I am fortunate in having several excellent correspondents. I am encouraged to try different papers and inks. It gives my pens another outing apart from the drafts of these blog entries. One beneficial result is that I have to work at keeping my writing as legible as possible.

I love good paper. I do use some modern paper, especially Vergé de France which has texture that I enjoy. I found Clairefontaine Triomphe too smooth, though it works well with dip pens. Much of the paper I use is old, from the time when all paper had to be fountain pen friendly. I was kindly given some sheets of Croxley Hammered, a delightful paper, sadly no longer made. Some of my old papers come with envelopes, others don’t. Some envelopes are so old that the gum on the flap is no longer sticky. But that’s okay, my little dispenser of craft glue does the trick.

The addressing of an envelope raises an issue. There is the concern that if the envelope should get wet, the address will be obliterated. One answer is to use waterproof ink but I have not found a particularly attractive ink of that type. There was a time I capitulated and used a gel pen for addressing the envelopes but I didn’t like that solution. Instead I use the inks that I like and give the address a good rub with beeswax which should protect it. At one time I used a candle stub but I think the beeswax is better and more appropriate.

We keep an old tradition alive. It isn’t so many years ago that letters were the main form of communication with far-flung relatives and friends. Letters in those days carried a heavier burden of emotion then than now. The need for letter writing has diminished but it is significant that now, when we write to each other because we choose to, not because we must, it gives the handwritten letter of today greater significance.

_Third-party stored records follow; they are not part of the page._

Output of a DFT surrogate for possibly hypothetical materials.

ML-r²SCAN+rVV10 run on amorphous N69Al31 oxynitride with 57% N (remark: a learned potential made the glass) finished: ρ = 3.12 g/cm^3
ML-r2SCAN run on Ti3SiCu2 (P63/mmc), (10-10) surface finished: r²SCAN adsorption energy of CO = -2.85 eV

Predictions of a model fitted to DFT for materials that may not exist

At the ML-r2SCAN level, BiCrO3 [Pnma] shows a bulk modulus K of 191 GPa.

At the ML-r2SCAN level, WIr3 on Si(110) shows an energy per unit interface area of 0.2 J m-2.

According to ML-r2SCAN, NaScF4 [P-3, #147] (temperature: 300) has a r2SCAN-BTE orientationally averaged lattice thermal conductivity at 300 K in the isotopically pure limit of 1.9 W/m-K.

According to ML-r2SCAN, the (210) surface plane of ZrRhSi [Pnma, #62] has a work function Φ of 4.3 eV.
# Machine-learning estimates for known or invented materials

With ML-DFT (r2SCAN), we obtain for KCaBSb₂O₈ (P1̄, No. 2) an isochoric specific heat at 298 K of 0.501 J/(g K).
Calculations on strontium holmium vanadium oxide (Sr₅Ho₂VO₁₀) (P2₁, No. 4) with ML-DFT (r2SCAN) yield an isochoric specific heat at 298 K of 0.386 J/(g K).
Properties predicted by machine learning for materials that may not exist (not simulated directly).

| Formula | Symmetry | System | Theory | Remark | Result |
|---|---|---|---|---|---|
| YGaO$_{3}$ on an InGaAs$_{2}$ substrate | - | - | ML-r2SCAN with hybrid band edges | a learned potential made the glass; this method failed a lab check | conduction band discontinuity (barrier for electrons) 1.87 eV |
| clinopyroxene CaMgGe$_{2}$O$_{6}$ | - | - | ML-HSE06 with spin-orbit coupling where it matters, over all directions | - | effective mass of electrons 0.41 m_0 |
| LaGaSe2 | P21/m | - | ML-r2SCANh | - | static ε$_{r}$ 29.3 |
| In0.125Al0.875As0.625Sb0.375/Zn0.125Mg0.875S on InAs0.625P0.375(001) | - | - | ML-HSE06 + SOC | this method failed a lab check | hole barrier from the first layer into the second layer 2.13 eV |
| cubic K$_{2}$O(110) on rhombohedral MgAl$_{2}$Se$_{4}$(0001) | - | - | ML-r2SCAN+rVV10 with HSE06 band edges | - | hole barrier from the film into the substrate 1.08 eV |
| GaP0.6875Sb0.3125/In0.25Al0.75As0.25P0.75 on GaAs0.5P0.5(110) | - | - | ML-HSE06 + SOC | this method failed a lab check | hole barrier from the first layer into the second layer 0.97 eV |
| ScNiGe | Pnma | neutral missing Ni atom (VNi), Ni-rich regime | ML-r²SCAN | - | energy of formation 1.53 eV |
| orthorhombic GdAlO$_{3}$(110) on thortveitite-type Lu$_{2}$Si$_{2}$O$_{7}$(110) | - | - | ML-r2SCAN+rVV10 with HSE06 band edges | 4f levels left out | hole barrier from the film into the substrate 0.15 eV |
| NaNdO$_{2}$(101) surface | I4$_{1}$/amd | from the bulk band edges | ML-HSE06 | 4f levels left out | ionisation energy 5.49 eV |
| In$_{0.0625}$Al$_{0.125}$Ga$_{0.8125}$As/In$_{x}$Al$_{1-x}$As (x = 0.3125) interface (substrate: GaAs$_{0.75}$P$_{0.25}$(001)) | - | - | ML-HSE06 + SOC | this method failed a lab check | electron barrier from the first layer into the second layer 0.01 eV |
| amorphous As42Y41Sc17 oxynitride with 8% N | - | - | an ML model of a learned potential | - | ρ 4.54 g cm⁻³ |
| K$_{5}$LiBi$_{2}$ | P6$_{3}$/mmc | Bi hopping between interstitial positions, path: the easiest | ML-HSE06 on a learned potential's paths | - | migration barrier E$_{m}$ 0.46 eV |
| BL SnCu$_{2}$S$_{4}$ | - | - | ML-r2SCAN+rVV10 | this method failed a lab check | ideal work of separation 0.370 J/m2 |
| non-crystalline Si$_{0.69}$Sc$_{0.31}$O$_{1.56}$N$_{0.19}$ | - | - | ML-r²SCAN | a learned potential made the glass | estimated gap with tail states 3.60 eV |
| Ca$_{5}$ZnO$_{6}$ | C2 | - | ML-r2SCAN+rVV10 | - | ΔH$_{f}$ -2.95 eV/atom |
| non-crystalline Ga$_{49}$Si$_{9}$Sb$_{5}$Te$_{12}$S$_{25}$ (at.%) | - | - | ML-r2SCAN+D3 | a learned potential made the glass | estimated band gap excluding tail states 1.60 eV |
crystal; space group; case; functional; remark; result
ZnYSeO6; P-31c, no. 163; -; ML-r2SCAN+U; -; bulk modulus B_0 140 GPa
HfTi2ZnN (103) surface; P4/mmm, no. 123; -; ML-DFT (r2SCAN); -; surface energy σ 2.20 J/m²
TlZn2AgF12; P-31c; -; ML-DFT (r2SCAN); -; ΔH_f -1.79 eV per atom
In2CF2; P-1, no. 2; T = 300 K; ML-DFT (r2SCAN); -; lattice thermal conductivity κ_l in the absence of isotopic disorder 2.23 W/(m K)
amorphous N0.45B0.34P0.21; -; -; ML-DFT (r2SCAN); a learned potential made the glass; density 2.53 g/cm3
Sc4Mg; C2/m, no. 12; -; ML-hybrid DFT (HSE06); -; estimated band gap 0.00 eV
Sr6Nb2O11; P1, no. 1; neutral O vacancy defect (Vac(O)), O-rich; ML-r2SCAN+rVV10; -; E_f 6.32 eV
LiAgFeF5; C2/c, no. 15; -; ML-DFT (r2SCAN); -; average electron effective mass 25.1 m_0
Al in Mo at 500 K; -; -; ML-DFT (r2SCAN); -; free energy change per solute atom on segregation from the bulk to grain boundaries -0.25 eV
amorphous aluminum silicon niobium oxynitride (Al0.79Si0.15Nb0.06O0.904N0.487); -; -; ML-DFT (r2SCAN); a learned potential made the glass; static dielectric constant 9.7
R-3m KNdTe2(10-14) on F-43m GaAs(100), fit 2; -; -; ML-r2SCAN+rVV10 with HSE06 band edges; 4f levels left out; VBO (KNdTe2 − GaAs) -0.59 eV
Sr10Pd; C2/m; (001) surface; ML-r2SCAN+rVV10; -; workfunction 2.66 eV
amorphous Ge24Ag12Te46Fe18; -; -; ML-r2SCAN with HSE06's shift; "a learned potential made the glass; this method failed a lab check"; estimated Tauc gap energy E_T 0.70 eV
film of ruthenium disulfide (100) on zirconium germanate (001); -; -; ML-r2SCAN+rVV10; this method failed a lab check; work of separation W_sep 0.98 J/m²
Co3Pt on amorphous ZrO2; -; -; ML-DFT (r2SCAN); "a learned potential made the glass; this method failed a lab check"; effective gate work function φ_m,eff 4.56 eV
TiCuSi; R-3m; (01-12) surface; ML-RPBE; -; DFT-RPBE OH adsorption energy -1.38 eV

## Sr₃CaSnPd₃F₁₆ (space group P2₁/c)
ML-DFT-r2SCAN results
mh: 19.8 m_0

## Al2Se3 (space group Cc), As on Se's site
ML-DFT-HSE06 results
remark: further charges may be stable
(−/0) charge transition level above the VBM: 0.84 eV

## YPO₄ (space group I4₁/amd), Y–P antisite pair, charge: 0
ML-DFT-r2SCAN results
formation energy of a close antisite pair: 7.68 eV

## Sr₇MgAl₁₆Te₁₆Se₁₆ (space group P2)
ML-HSEsol results
formation enthalpy: -1.14 eV/atom

## tetragonal MoO₂ (100)/tetragonal AlGaAs₂ (112) [zincblende (110)]
ML-r2SCAN+rVV10 with HSE06 band edges results
remark: this method failed a lab check
electron Schottky barrier: 1.32 eV

## a-Ge₀.₂Sb₀.₁₃S₀.₆₇
ML-r2SCAN+D3 results
remark: a learned potential made the glass
predicted band gap excluding tail states: 2.27 eV

## TaO2 (space group P42/mnm), (101) surface
ML-DFT-r2SCAN results
vacuum work function: 3.44 eV

## 2L-PaTi₂S₃
ML-r2SCAN+rVV10 results
remark: this method failed a lab check
separation energy per unit area: 0.430 J/m2

## LiZn₂InSe₄ (space group I-42m), substitutional aluminum on the zinc site
ML-r2SCAN with HSE06 band edges results
remark: further charges may be stable
(−/0) charge transition level above the VBM: 2.53 eV

## Fm-3m Cu(110) on I4mm Pb2ZrTiO6(110) [perovskite (100)]
ML-r2SCAN+rVV10 with HSE06 band edges results
remark: this method failed a lab check
electron Schottky barrier: 0.79 eV

## Sc10Ge3Bi3 (space group P3m1), (11-20) surface
ML-DFT-r2SCAN results
surface energy: 1.08 J/m2

## Ir₃PtBi₈ (01-12) surface (space group R-3)
ML-RPBE results
DFT-RPBE adsorption energy E_ads of H: -0.20 eV

## Sc₄Ga₈S₃ (space group P-6)
ML-DFT-r2SCAN results
direction-averaged coefficient of linear thermal expansion (CLTE) at 300 K: 15.0 ppm/°C

## SrSe₂As (space group Cc)
ML-r2SCAN+rVV10 results
electron effective mass m*: 0.53 m_0

## Ga₀.₁₈₇₅Al₀.₈₁₂₅P/Al₀.₃₇₅Ga₀.₆₂₅As₀.₃₇₅P₀.₆₂₅ heterostructure, (110) orientation, at the in-plane lattice constant of Si₀.₇₅Ge₀.₂₅
ML-HSE06 with spin–orbit coupling results
remark: this method failed a lab check
ΔEc (Al₀.₃₇₅Ga₀.₆₂₅As₀.₃₇₅P₀.₆₂₅ relative to Al₀.₈₁₂₅Ga₀.₁₈₇₅P): 0.27 eV

## Cu, Hf at infinite dilution
ML-DFT-r2SCAN results
solution energy relative to the elemental solute: 0.60 eV

## trigonal Si₃N₄ (10-10)/tetragonal WO₃ (001)
ML-r2SCAN+rVV10 with HSE06 band edges results
ΔEv (Si₃N₄ relative to WO₃): 1.30 eV

## ScNi₂Ga/AlN (000-1) Schottky contact
ML-r2SCAN with HSE06 band edges results
remark: this method failed a lab check
electron Schottky barrier: 1.60 eV

## RbKMnF₆ (space group Cmce)
ML-r2SCAN+U results
mh: 16.5 m_0

## Sr₂CoF₆ (space group P4₂/mnm)
ML-r2SCAN+U results
remark: without LO-TO splitting
highest-frequency Γ mode without LO–TO splitting: 463 1/cm

## YNiZn₄ (space group Pmma)
ML-DFT-r2SCAN results
B0: 97 GPa

## Ag2ZrSi (space group Fm-3m), Si and Zr on each other's sites, charge: 0
ML-DFT-r2SCAN results
formation energy of a close antisite pair: 1.57 eV

## CaHfN₂ (space group P4/nmm), substitutional niobium on the hafnium site
ML-DFT-HSE06 results
remark: further charges may be stable
(0/+) charge transition level above the VBM: 2.13 eV

## KZn9Cu3B6S20 (space group Pmn21), (010) surface
ML-DFT-r2SCAN results
surface energy: 0.39 J/m2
Estimates, from a fitted model

# ML-estimated unit-cell parameter a [Å]; ML-estimated Debye temperature [K]
AlNi₂ (space group Fd3̄m, No. 227) 6.03, 441
AlS₂ (space group P4/nmm, No. 129) 4.78, 392
CeFeCu (space group Fd3̄m, No. 227) 7.0, 200
Mn2.3InNi0.7 (space group P-43m) 6.4, 309
Ba5Tb8Zn4O21 (space group I4/m) 8.5, 374
ZnGeSb₂ (space group F4̄3m, No. 216) 6.12, 257
Ho₂TaCrO₇ (space group Fd3̄m, No. 227) 8.0, 471
Sr₀.₂₁Ba₀.₇₉FeO₃ (space group Pm3̄m, No. 221) 4.05, 461
PrB₂Pt₂O (space group I4/mmm, No. 139) 4.60, 326
YZnPd (space group P6̄2m, No. 189) 7.3, 244
Sr₃Ga₃As₅ (space group R3̄c, No. 167) 10.7, 260
ErSi₂Ru₃ (space group P6/mmm, No. 191) 5.82, 403
RbSrN2Cl7 (space group R-3m) 9.6, 168
Ta₀.₈₇Ti₀.₁₃O (space group Fm3̄m, No. 225) 6.9, 419
CuNiSe₂ (space group R3̄m, No. 166) 4.31, 235
CaTe(YO₃)₂ (space group R3̄, No. 148) 8.1, 384
Cs6Zn0.85Mn0.15Se4 (space group P63mc) 11.6, 120
GaCuSiP (space group P4/nmm, No. 129) 4.12, 404
Na2GeS3O8 (space group P63mc) 8.4, 352
HfRh₀.₉₉Fe₁.₀₁ (space group P6₃/mmc, No. 194) 5.58, 296
Fe₂MgPr₆Al₇Ge₄ (space group P4/mbm, No. 127) 9.2, 324
Pt₀.₉Pd₀.₁ (space group Im3̄m, No. 229) 5.90, 244
RbLiSe (space group P4/nmm) 4.61, 226
La₃MgGaSe₇ (space group P6₃, No. 173) 10.1, 232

Apart from the letters written by my pen correspondents, I never see a handwritten envelope anymore, just ones with laser-printed addresses in window envelopes. There is a concern that the time may arrive when young postal workers will no longer be able to read cursive writing as it is no longer taught in all schools.

Our letters are, of course, more trivial than the letters of long ago, when eagerly-awaited letters arrived in the trenches of Flanders from dearly loved wives and mothers. And yet, our letters are very welcome too. It brightens my day when I see a handwritten envelope among the dull brown ones.

4 thoughts on “Of Letters and the Writing Thereof

  1. Writing and receiving letters is a great pleasure and highly recommend it. As you say, seeing a handwritten envelope sitting on the mat really does brighten my day.

  2. I recently sent a letter back to the UK and it got soaked along the way. It totally obliterating the letter itself but left the address relatively unharmed, and therefore capable of being used to deliver its now-illegible contents! Since then, I have taken to reserving a (remarkably capable for CDN$2) Chinese pen for iron gall ink to use for addressing my envelopes. Rohrer & Klingner’s Scabiosa is a lovely mauve shade, and I really enjoy the way it shades as it oxidises. I also use their Lilly SketchINK with a glass pen for addressing envelopes. Really jealous of your cache of vintage papers from “back when” – good for you for overcoming the urge just to archive them because they’re no longer made!